What is needed => Copy each line in the data below that contains the word "shortest".

Available records =>
Simulation summary

formula & symmetry & case & method & result \\
\hline
ordered HfAs₀.₅P₀.₅(101̄0) surface & R3̄m & 5.3 Å thin film & DFT-PBEsol & average nearest-neighbour interatomic distance 2.526 Å; separation of the film's two opposite outermost atomic planes 4.465 Å; shortest interatomic distance 2.385 Å \\
Al₃InAs₂Sb₂(112̄0) surface & R3m & 4.3 Å thin film & hybrid DFT (HSE06) & calculated E_gap 2.20 eV \\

At the SevenNet-0 (machine-learned potential) level, SiWO4 [Cmmm] shows a volume of 9.9 Å³/atom.
At the DFT (PBE) level, In4Ga2P5As [Pm] (+2% biaxial strain in the (100) plane, other dimensions held) shows a mean distance to the nearest neighbour of 2.516 Å, a shortest distance from In to its first shell of neighbours of 2.582 Å and a longest distance from In to its first shell of neighbours of 2.713 Å.
At the PBE+D3(BJ) level, AlB3N2P2 [P3m1] (at 1 GPa) shows a change in volume of -0.935 %.
According to DFT (PBE), SiGe [P3m1] (+1% uniaxial strain along [1-100], other dimensions held) has a computed smallest direct gap of 0.412 eV.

{"compound": "AgCdAlTe3", "space_group": "Cm", "system": "-0.8% biaxial strain in the (001) plane", "method": "PBEsol", "electron effective mass [m_e]": 0.08}
{"compound": "Li3MoO3H3", "space_group": "R3, no. 146", "method": "r2SCAN", "remark": "doubtful", "electron effective mass [m_e]": 4.13}
{"compound": "Cd2Mg6S5Te3", "space_group": "P3m1", "system": "+1% biaxial strain in the (0001) plane", "method": "HSE06", "electron effective mass [m_e]": 0.27}
{"compound": "moissanite-6H (silicon carbide)", "system": "+0.75% shear strain between [1-100] and [11-20]", "measured": "unstrained SiC (6H, P63mc): electron mass 0.61 m_e", "method": "optB88-vdW", "remark": "doubtful", "electron effective mass [m_e]": 0.52}
{"compound": "ZnIn3AsTe4", "space_group": "P1, no. 1", "method": "PBEsol", "electron effective mass [m_e]": 0.06}
{"compound": "Cd4S2SeTe", "space_group": "P3m1, no. 156", "method": "r2SCAN", "electron effective mass [m_e]": 0.11}
{"compound": "AgAlGeS4", "space_group": "I-4", "system": "+2% uniaxial strain along [001], other dimensions held", "method": "vdW-DF-C09", "remark": "doubtful", "electron effective mass [m_e]": 0.91}
{"compound": "carbon dioxide-III", "method": "LDA", "electron effective mass [m_e]": 0.78}
{"compound": "C10H22MnN4O16P4", "space_group": "P-1, no. 2", "system": "at 2.5 GPa", "method": "HSE06", "remark": "doubtful", "electron effective mass [m_e]": 6.63}
{"compound": "C4H4BI3N2", "space_group": "P-1, no. 2", "method": "r2SCAN+rVV10", "electron effective mass [m_e]": 3.24}
{"compound": "SrSnO3", "space_group": "Imma", "system": "+2% biaxial strain in the (100) plane, other dimensions held", "method": "r2SCAN", "electron effective mass [m_e]": 0.32}
{"compound": "BaSr3SeTe3", "space_group": "Amm2, no. 38", "system": "+2% biaxial strain in the (010) plane", "method": "PBEsol", "remark": "doubtful", "electron effective mass [m_e]": 0.36}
Simulation summary

Calculations on BaScSn (No. 129) with HSE06 yield a lowest optical-branch frequency at the BZ center (negative for an imaginary mode) of 71.11 1/cm. With PET-OMAD-S (machine-learned potential), we obtain for CdPbSn₂S₃Se (No. 6) (in the unit cell of PbGeSn₂S₃Se) a lowest optical-branch frequency at the BZ center (negative for an imaginary mode) of 43.48 1/cm. Calculations on Y₂Sc₂AlN₅ (No. 160) (uniaxial [11̄00] strain of +1%) with r2SCAN yield a lowest optical-branch frequency at the BZ center (negative for an imaginary mode) of 102.2 1/cm. Calculations on NbPtIn (No. 216) with PBEsol yield a lowest optical-branch frequency at the BZ center (negative for an imaginary mode) of 180.4 1/cm. Calculations on Zn₅NiO₆ (No. 12) ([100]–[010] shear strain: +3%) with PET-OMat-S (machine-learned potential) yield a lowest optical-branch frequency at the BZ center (negative for an imaginary mode) of 120.5 1/cm. With PET-OMat-S (machine-learned potential), we obtain for InAl₃Sb₂P₂ (No. 156) a lowest optical-branch frequency at the BZ center (negative for an imaginary mode) of 37.15 1/cm. Calculations on BaCaNi (No. 11) with HISS yield a lowest optical-branch frequency at the BZ center (negative for an imaginary mode) of 49.98 1/cm. Calculations on MgHg2Cd2S5 (Imm2) with r2SCAN yield a lowest optical-branch frequency at the BZ center (negative for an imaginary mode) of 20.56 1/cm. Calculations on VNb₂ (No. 139) with LDA yield a lowest optical-branch frequency at the BZ center (negative for an imaginary mode) of 173.6 1/cm. With PET-OMat-S (machine-learned potential), we obtain for GaSb₂BP₄ (No. 6) a lowest optical-branch frequency at the BZ center (negative for an imaginary mode) of 57.26 1/cm. With PBEsol, we obtain for InAl₃As₄ (No. 38) a lowest optical-branch frequency at the BZ center (negative for an imaginary mode) of 47.72 1/cm, an orientation-averaged phonon thermal conductivity at 300 K of 22.72 W m⁻¹ K⁻¹ and a Tr(κL)/3 at 300 K with zero isotopic mass variance of 22.74 W m⁻¹ K⁻¹. Calculations on Cd₂HgS₂Te (No. 156) with r2SCAN yield a lowest optical-branch frequency at the BZ center (negative for an imaginary mode) of 20.02 1/cm. With PBEsol, we obtain for Sc₂IrSn (No. 123) a lowest optical-branch frequency at the BZ center (negative for an imaginary mode) of 72.74 1/cm, an e-ph resistivity at 300 K (I ∥ ab) of 31.53 micro-ohm cm, a c-axis electron-phonon resistivity at 300 K of 21.75 micro-ohm cm, an EPC constant λ of 0.325 and an electronic MFP λe (T = 300 K) of 6.365 nm. Calculations on antifluorite K2O (Fm-3m) with PBEsol yield a lowest optical-branch frequency at the BZ center (negative for an imaginary mode) of 155.7 1/cm, an orientation-averaged phonon thermal conductivity at 300 K of 3.496 W m⁻¹ K⁻¹ and a Tr(κL)/3 at 300 K with zero isotopic mass variance of 3.508 W m⁻¹ K⁻¹. Calculations on Pd₂ZnAl (No. 123) with PBEsol yield a lowest optical-branch frequency at the BZ center (negative for an imaginary mode) of 108.0 1/cm. With rVV10, we obtain for ZrTiTe4 (C2/m) a lowest optical-branch frequency at the BZ center (negative for an imaginary mode) of 46.93 1/cm.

Simulation summary

compound; symmetry; system; method; remark; oxygen 1s core-electron binding energy minus its value at the same site in the defect-free lattice [eV]; O 1s XPS chemical shift vs. the mean of all oxygen sites in the defect-free crystal [eV]
monoclinic InGaZnO4; #10; oxygen divacancy (v_O–v_O), Ga and Zn ordered in rows, charge 0, on the O site with 2 Ga at 1.88 to 2.15 Å and 2 Zn at 1.97 Å, atom: O with 2 Ga at 1.92 to 1.95 Å and 2 Zn at 2.03 to 2.25 Å, 2.6 Å from the defect; HSE06 ΔSCF on r2SCAN geometries; such values missed their lab check; -0.17; 0.10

{"formula": "Al4Te3SeAt4", "sg": "P1, No. 1", "case": "at 0.5 gigapascals", "xc": "HSE06+D3", "remark": "without LO-TO splitting", "maximum zone-center phonon frequency (no LO-TO splitting) [cm⁻¹]": 400}
{"formula": "Al7PSb6", "sg": "I-4m2, No. 119", "xc": "HSEsol", "calculated lowest direct bandgap [eV]": 1.425}
{"formula": "zinc-blende GaSb", "sg": "F-43m", "case": "+3% biaxial strain in the (110) plane, other dimensions held", "lab value": "unstrained GaSb (zinc-blende, F-43m): band gap 0.68 eV (direct)", "xc": "r2SCAN+D4", "calculated VBM–CBM gap [eV]": 0.00}
{"formula": "Pt4S5Te3", "sg": "P3m1", "xc": "rVV10", "V/N [Å^3/atom]": 22.7}
{"formula": "Lu2Sc2N2O3", "sg": "Cm", "xc": "r2SCAN+D3(BJ)-ATM", "electron effective mass m* [m_0]": 1.01}
{"formula": "SnAgIn", "sg": "P4/nmm, No. 129", "xc": "N12", "ΔEf [eV/atom]": -0.04}
{"formula": "InGa4PAs4", "sg": "R3m, No. 160", "case": "at 3 gigapascals", "xc": "PET-OMat-S+D3(BJ) (machine-learned potential)", "wavenumber of the lowest-lying optical phonon at the Brillouin zone centre (negative if imaginary) [cm⁻¹]": 29.31}
{"formula": "ZrNbN2", "sg": "Pmmn", "xc": "HSE", "calculated VBM–CBM gap [eV]": 0.00}
{"formula": "LuCoIrGe2", "sg": "I-4m2, No. 119", "xc": "HSE", "c33 [GPa]": 277.5, "c44 [GPa]": 84.90, "Poisson's ratio (Hill)": 0.272, "polycrystalline longitudinal sound velocity [km s⁻¹]": 4.830, "transverse acoustic velocity vT in polycrystalline form [km s⁻¹]": 2.704, "Debye temperature derived from elastic moduli [K]": 353.9}
{"formula": "Ti2VBi", "sg": "P4/mmm, No. 123", "xc": "RPA@r2SCAN", "ΔEf [eV/atom]": -0.10}
{"formula": "RhAl5", "sg": "I4/mcm, No. 140", "xc": "r²SCAN", "N(E) within ~0.4 eV of EF [states/eV per atom]": 0.289}
{"formula": "TaMo2", "sg": "P4/nmm", "xc": "LAK", "remark": "doubtful: it includes the strain energy of another functional's geometry", "ΔEf [eV/atom]": -0.09}
{"formula": "beryllium sulphide (BeS)", "sg": "P42/mnm, No. 136", "lab value": "BeS (F-43m): band gap 5.5 eV", "xc": "LMBJ", "calculated VBM–CBM gap [eV]": 4.50}
{"formula": "MgZnO2", "sg": "P-3m1, No. 164", "case": "at 10 gigapascals", "xc": "r²SCAN", "V/N [Å^3/atom]": 9.0}
{"formula": "Ti3S5Se", "sg": "Cm", "xc": "r²SCAN", "N(E) within ~0.2 eV of EF [states/eV per atom]": 0.096}
{"formula": "SrMgCo2Si2", "sg": "P-3m1, No. 164", "xc": "r2SCAN+SOC", "net spin moment [μ_B/atom]": 0.18}
{"formula": "Li3Ti3Ir3SnSi2", "sg": "Imm2, No. 44", "case": "+2.25% equibiaxial strain in (100), other strain components zero", "xc": "HLE17", "calculated VBM–CBM gap [eV]": 0.99}
{"formula": "Sr3SiO", "sg": "Imma", "lab value": "Sr3SiO (Pnma): volume 25.54 Å³/atom (diffraction)", "xc": "HISS", "V/N [Å^3/atom]": 25.3}
{"formula": "Na3Ag2AuC6", "sg": "C2/m, No. 12", "xc": "GGA-PBEsol", "polycrystalline longitudinal sound velocity [km s⁻¹]": 4.177, "transverse acoustic velocity vT in polycrystalline form [km s⁻¹]": 2.280, "Debye temperature derived from elastic moduli [K]": 288.6}
{"formula": "ScVB4", "sg": "Immm, No. 71", "xc": "GGA-PBEsol", "ΔEf [eV/atom]": -0.86}
{"formula": "MgZn3Se4", "sg": "Pm, No. 6", "xc": "GGA-PBEsol", "ε(0)": 9.4}
{"formula": "MoGe", "sg": "Pm-3m, No. 221", "xc": "GGA-PBEsol", "remark": "doubtful", "average electron speed at the Fermi level [10⁵ m/s]": 4.034}
{"formula": "YCo2BSi", "sg": "I4mm", "xc": "SevenNet-l3i5 (machine-learned potential)", "ΔEf [eV/atom]": -0.67}
{"formula": "TaRuNiCu", "sg": "Pmmm", "case": "-1.6% biaxial strain in the (001) plane", "xc": "r²SCAN", "unit-cell parameter a [angstrom]": 3.445, "b lattice parameter [angstrom]": 3.728, "c-axis length [angstrom]": 4.035, "ρ_calc [g/cm^3]": 12.95, "mean nearest-neighbour distance [angstrom]": 2.538, "smallest first-neighbour distance of copper [angstrom]": 2.538}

[PBEsol+DMFT] C14H16Cu2N8S4 in P-1, at 2 GPa (remark: doubtful: the differences between the cells may be largely numerical noise or rounding): quasiparticle mass enhancement 1/Z = 1.058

Simulation summary

## LiNbO3-type lithium tantalate, -1.6% isotropic strain within the (10-10) plane
r²SCAN results
static dielectric constant: 36.2
lab value: unstrained LiTaO3 (R3c): static permittivity = 47 (298 K)

## BaCaAuP in F-43m
WC results
K0: 51 GPa

## Cs2ZnGeTe4 in I-42m
HSE06 results
remark: without LO-TO splitting
highest Γ-point phonon frequency: 239 cm⁻¹

## Hf3Ru3BP2 in P-62m
PET-OMat-S (machine-learned potential) results
volume per atom: 14.4 Å³ per atom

| Compound | System | Functional | Remark | Intensity-weighted mean harmonic frequency [cm-1] |
|---|---|---|---|---|
| alpha-cristobalite SiO2 (101) surface carrying 4.9 × 10¹⁴ single silanols/cm² | band of the bend of OH bonded to Hf and Si (mixed with the bend of OH bonded to Si; motion of the slab's own bonds; 2 modes per cell) at the reacting site before the step Hf-O-H* + SiH3(NiPr2) → Hf-O-SiH3* + HNiPr2 (earlier: HfCl4 binds at O-H and loses Cl as HCl, then H2O replaces the grafted group's Cl with OH, releasing HCl (three times)), A_cell = 1.6 nm² | PBEsol | such values missed their lab check in r2SCAN+rVV10 | 973 |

First-principles data

1. unsupported 6-cation-layer HfO2 (-111) slab cleaved from the monoclinic P21/c phase, bare slab, 2 Dy_Hf + 1 V_O per 44 Å² cell, Dy in the topmost cation layer: r2SCAN+rVV10 (remark: not checked against measurements) solution energy (taking up bixbyite Dy2O3 and giving off monoclinic HfO2) -0.407 eV per Dy, change in vacuum-level discontinuity on dopant incorporation (surface near the dopants minus remote surface) -1.09 eV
Computed values

At the PET-MAD-S 1.6 (machine-learned potential) level, AlWO₄ (Immm) shows a cell volume per atom of 10 A^3/atom. Measurements on AlWO4 (C2/m) find a volume of 9.78 Å³/atom (diffraction).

Simulation summary

r²SCAN+SOC run on W2Ti2Si3Ge in Pm, No. 6 finished: volume = 15 Å³/atom
HSE run on HgIn4Sb4S in R3m, No. 160 finished: volume = 33 Å³/atom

We ran MACE-MPA-0+D3(BJ) (machine-learned potential) on NaIrS2 (R-3m) and found that its shear modulus (Hill average) is 44.81 GPa, its Young's modulus (Hill average) is 113.2 GPa, its elastic constant C11 is 209.3 GPa, its elastic constant C12 is 66.92 GPa, its elastic constant C13 is 45.24 GPa and its elastic constant C33 is 76.73 GPa. In experiments on Ga2O3 (β, C2/m), the shear modulus is 88 GPa (298 K, Voigt average of measured single-crystal stiffnesses) and the Young's modulus is 261 GPa (single crystal, nanomechanical resonators). When Ga2O3 (R-3) is calculated with r²SCAN, the shear modulus (Hill average) is 94.07 GPa, the Young's modulus (Hill average) is 241.6 GPa, the elastic constant C11 is 396.6 GPa, the elastic constant C12 is 157.8 GPa and the elastic constant C13 is 93.41 GPa. We ran PBEsol+D3 on InAlN2 (R3m) (+0.8% biaxial strain in the (10-10) plane) and found that its energy relative to the unstrained cell is 1.540 meV/atom and its mean in-plane stress, positive in tension is 2.387 GPa. When AgInTe2 (I-42d) (+0.75% uniaxial strain along [110]) is calculated with HSE06, the mean transverse strain is -0.241 %. We ran HSE06 on Ir2PdLi3 (Cmmm) and found that its volume is 12.3 Å³ per atom. When LaWN2 (P4/mmm) is calculated with r2SCAN+SOC, the energy of formation is -1.17 eV per atom. We ran N12 on Ta2SiB (P63/mmc) and found that its density of states within about 0.2 eV of the Fermi level is 0.428 states/eV per atom. When RhCuAl3 (I4mm) is calculated with optB88-vdW, the volume is 14.2 Å³ per atom.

Exercise output =>
ordered HfAs₀.₅P₀.₅(101̄0) surface & R3̄m & 5.3 Å thin film & DFT-PBEsol & average nearest-neighbour interatomic distance 2.526 Å; separation of the film's two opposite outermost atomic planes 4.465 Å; shortest interatomic distance 2.385 Å \\
At the DFT (PBE) level, In4Ga2P5As [Pm] (+2% biaxial strain in the (100) plane, other dimensions held) shows a mean distance to the nearest neighbour of 2.516 Å, a shortest distance from In to its first shell of neighbours of 2.582 Å and a longest distance from In to its first shell of neighbours of 2.713 Å.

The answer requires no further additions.